# [TASK BRIEF]
Please start at the first line of the records beneath and quote each line exactly, ending with the line containing "under 8 GPa".

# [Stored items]
********************
First-principles data

Compound  Symmetry  Case  Method  Remark  Volume per atom [Å^3/atom]  experiment
tetragonal magnesium titanium trioxide  P4mm, No. 99  under 10 GPa pressure  SCAN  -  11.1  MgTiO3 (R-3) at ambient pressure: volume = 10.26 Å³/atom (diffraction)
orthorhombic zirconium(IV) oxide  Pbca, No. 61  -  PBE  -  13.6  ZrO2 (P21/c): volume = 11.72 Å³/atom (diffraction)
monoclinic Co₂PdZrSi₄  Pm, No. 6  under 8 GPa pressure  PBEsol  -  12.9  -
hexagonal BeNaAs  P6₃/mmc, No. 194  -  revPBE  -  19.8  volume = 18.85 Å³/atom (diffraction)
LiAuSb  P4/nmm  -2% biaxial strain in the (100) plane  PBEsol  -  21.4  -
rhombohedral Al₄TeSe₂S  R3m, No. 160  -  LDA  -  24.8  -
hexagonal ordered Ta₀.₅Nb₀.₅P  P-6m2, No. 187  under 4 GPa pressure  PBE  -  15.7  -
Li2MnF5  C2/c  +2% uniaxial strain along [010]  PBEsol  not the ground state  10.6  unstrained Li2MnF5 (C2/c): volume = 10.62 Å³/atom (diffraction)
TiGeO4  P-421m  -  PBE  -  10.2  -
trigonal MoTaN₂  P-3m1, No. 164  -  PET-OMAD-S (machine-learned potential)  -  10.2  -
hexagonal yttrium sesquioxide  P-3m1, No. 164  -  PBEsol  -  13.3  Y2O3 (Ia-3): volume = 14.90 Å³/atom (295 K, diffraction)
orthorhombic RuSr₂O₂S₂  Imm2, No. 44  biaxial ε_∥ = +1%, (001) plane  PBEsol  -  18.0  -
orthorhombic ZnCdSSe  Pmc2₁, No. 26  -1.2% uniaxial deformation along [010]  Stillinger-Weber (force field)  -  23.6  -
rhombohedral ZrLaBr₂  R3m, No. 160  biaxial ε_∥ = +0.5%, (0001) plane  PBE+D3(BJ)  -  29.0  -
D03 triiron aluminide  -  -  PBE  -  11.8  -
trigonal CuNiCo₁₀  P3m1, No. 156  biaxial ε_∥ = -0.8%, (0001) plane  MACE-MPA-0 (machine-learned potential)  -  10.8  -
********************
# [OUTPUT BELOW]
First-principles data

Compound  Symmetry  Case  Method  Remark  Volume per atom [Å^3/atom]  experiment
tetragonal magnesium titanium trioxide  P4mm, No. 99  under 10 GPa pressure  SCAN  -  11.1  MgTiO3 (R-3) at ambient pressure: volume = 10.26 Å³/atom (diffraction)
orthorhombic zirconium(IV) oxide  Pbca, No. 61  -  PBE  -  13.6  ZrO2 (P21/c): volume = 11.72 Å³/atom (diffraction)
monoclinic Co₂PdZrSi₄  Pm, No. 6  under 8 GPa pressure  PBEsol  -  12.9  -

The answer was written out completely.